One could even say it is becoming somewhat controversial. This was underlined at a recent meeting in Salonika, when members of the council's parliamentary assembly took the virtually unprecedented step of warning an applicant country, Croatia, to improve its human rights performance if it wanted full membership.
"Our main objective is to promote the core values of pluralist democracy," the council's Secretary-General, Daniel Tarschys of Sweden, told the Independent. "There must be certain minimal conditions to be fulfilled. We can't just take in any country."
Not much was heard of the council from 1949 to 1989, during which time its membership was confined to Western European countries. Its role in the Cold War was mainly to demonstrate how these states had embraced freedoms denied to the Soviet-controlled countries of the East.
Since the fall of Communism, however, the number of member-states has risen from 23 to 39 as new democracies in Central and Eastern Europe have flocked to join. Clearly, these states believe that membership matters, perhaps because it is taking them so long to achieve the bigger prizes of entry into the European Union and Nato.
Mr Tarschys, a former professor of Soviet and East European studies at Uppsala University, said Council of Europe membership was important to a Central or Eastern European state. It served as proof that the state was considered democratic; it showed the country was binding itself into free European institutions; and finally, for some new-born states such as Moldova, or the former Yugoslav republic of Macedonia, it underlined European acceptance of their independence.
Notwithstanding the recent warning to Croatia, the Council of Europe attracts criticisms from politicians and commentators who say it has turned a blind eye to some countries' failings in order to expand its membership as fast as possible. The most obvious example concerns Russia, which was admitted early this year despite widespread concern over the war in Chechnya and the quality of Russia's political and legal systems.
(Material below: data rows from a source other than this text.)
Computed values

According to PET-OMat-S (machine-learned potential), hexagonal Nb<sub>2</sub>CPb (#194) has a volume of 16.7 Å^3/atom.

According to DFT-HSE06, HfZrO4 (P4/mmm) has a computed minimum direct energy gap of 5.008 eV.

At the HSE06@PBE level, MgB2Br8 (P-3m1) (at 8 GPa) shows a computed bandgap of 2.65 eV.

At the rev-vdW-DF2 level, half-Heusler NiZnSb ([111] axis strained uniaxially by +0.5%) shows a computed bandgap of 0.00 eV.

Computed values

MgTa$_{2}$S$_{4}$ (space group Imm2, orthorhombic), under 8 GPa pressure / DFT (PBEsol) / volume: 17 Å³ per atom
TiCoCu (space group I4mm, tetragonal) / EAM (force field) (remark: doubtful: it relaxed to a cell whose proportions differ from the given one's by over 8%) / volume: 13 Å³ per atom
CO2 (space group Pnma), at 1 GPa / r2SCAN+D3(BJ) / volume: 13 Å³ per atom; vs experiment: CO2 (Pa-3) at ambient pressure: volume = 14.82 Å³/atom (150 K, diffraction)
K$_{2}$PbCd$_{2}$Te$_{4}$ (space group C2/m, monoclinic), ε_[100] = -1%, uniaxial / hybrid DFT (HSE06) / volume: 36 Å³ per atom
PtNi$_{3}$Al$_{4}$ (space group Im-3m, cubic) / DFT (LDA) / volume: 12 Å³ per atom
NaCdF$_{3}$ (space group R3c, rhombohedral), ε_[11-20] = -2%, uniaxial / hybrid DFT (HSE06) / volume: 15 Å³ per atom
antifluorite Li$_{2}$Se / DFT (PBEsol) / volume: 18 Å³ per atom; vs experiment: volume = 18.05 Å³/atom (diffraction)
ScGa$_{3}$Al$_{3}$N$_{7}$ (space group Cm, monoclinic) / DFT (r2SCAN) / volume: 11 Å³ per atom
Fe5PtPdNi3 (space group Amm2) / DFT (PBEsol) / volume: 12 Å³ per atom
Pb6Cd4Se4TeS5 (space group Pm), -4.5% uniaxial strain along [100] / SevenNet-0 (machine-learned potential) / volume: 27 Å³ per atom
Pb$_{2}$ZrSnO$_{6}$ (space group P4/mmm, tetragonal) / DFT (r2SCAN) / volume: 14 Å³ per atom
C$_{4}$H$_{9}$PO$_{4}$S (space group Pc, monoclinic), ε_[001] = +2%, uniaxial / r2SCAN+D3(BJ) / volume: 11 Å³ per atom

UReB4 (space group P2/m)
functional: PET-OMat, on slabs that it relaxed and DFT didn't
average surface energy of the equilibrium crystal shape from slabs relaxed only with a machine-learning potential: 2.01 J/m^2
area fraction of the dominant facet family in the Wulff shape (slabs relaxed by MLIP only): 28 %
flatness of the Wulff construction from ML-relaxed slabs without DFT relaxation: 1
equilibrium morphology elongation from slabs optimized solely with a machine-learned force field: 1.05
ECS sphericity from surface slabs optimised with an ML potential alone: 0.93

Compound & Space group & Case & Method & Remark & Result \\
\hline
CaRh3Sn2 & P6mm & neutral Sn-on-Rh antisite, 36-atom cell, from the pure elements & optB88-vdW & doubtful: it includes the strain energy of another functional's geometry & ΔEf 1.4 eV \\
ZrWCoSi2(100) surface & No. 119 & 7.5 Å film & BLYP & - & magnetic moment per atom 0.0 μB/atom \\
Sr5V4O15 & No. 164 & - & r2SCANh & - & calculated electronic band gap 2.5 eV \\
YNi2Sb2(100) surface & No. 129 & 4.4 Å film & r2SCAN+rVV10 & - & work function Φ 4.4 eV \\
Mn3B2O6 & Pnnm & F substituting for O (site 2 of 2), 1 in 24 & r2SCAN & not the ground state & ΔE_sub 1.9 eV \\
SiGe(010) surface & No. 8 & 5.9 Å film, hydrogen-capped & WC & - & ionization potential (IP) 4.6 eV \\
BaCa2Mg & P4/mmm & - & PBEsol & - & lowest optical phonon frequency at Γ (imaginary shown as negative) 55.94 cm^-1 \\
K2NaCdF6 & No. 87 & mercury substitutional on cadmium (HgCd), 1 in 4 & HSE12s & - & electronic DOS in a window of about ±0.4 eV centered on the Fermi energy 0.507 states/eV per atom \\
Mg4In3Ga(110) surface & No. 123 & 9.1 Å film & PBEsol & - & work function Φ 4.0 eV \\
Ba2Ag(010) surface & No. 62 & 9.5 Å film & PBEsol & - & work function Φ 2.5 eV \\
HfWSi & No. 62 & potassium substitutional on hafnium (KHf), 1 in 8 & HISS & - & electronic DOS in a window of about ±0.4 eV centered on the Fermi energy 0.216 states/eV per atom \\
InAl4P3Sb2 & No. 160 & - & PBEsol & - & bulk modulus K 66 GPa \\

Another example involved Romania in 1993, when Hungary argued for delaying Romanian membership on the grounds that Bucharest was still discriminating against the country's ethnic Hungarian minority. In the end, Hungary abstained in the vote, allowing Romania to join.
Significantly, when the vote on Russia was coming up, President Boris Yeltsin publicly warned rejection of the application would damage Russian relations with the West. It was a sign of how seriously Moscow took membership of the council, an institution denounced in Communist times as a vehicle for Western propaganda.
Mr Tarschys acknowledges that some states, especially those with "an interrupted democratic tradition", such as the Czech Republic, Hungary and Poland, presented the council with few problems when they applied to join. "As we came further to the east, there were more doubts as to whether some countries were ready for membership. I pleaded for an inclusive strategy," he said.
The "better-in-than-out" argument rests not only on the assumption that it is easier to influence a country's behaviour when it belongs to the council. It reflects the view, put by Mr Tarschys, that the council's activities are "not just a finger-pointing exercise" but are intended to encourage reform.
A variety of new programmes are in place to help strengthen democratic institutions and the rule of law in Eastern Europe. One is a Council of Europe Youth Centre in Budapest, where young Europeans exchange ideas about human rights, political extremism, unemployment and other issues.
The council is also involved in the post-war reconstruction of Bosnia, for under the Dayton agreement the council was asked to help set up a Bosnian human rights commission and a constitutional court. A sign of the council's growing importance is that the United States, Japan and Canada have all recently requested, and been granted, observer status.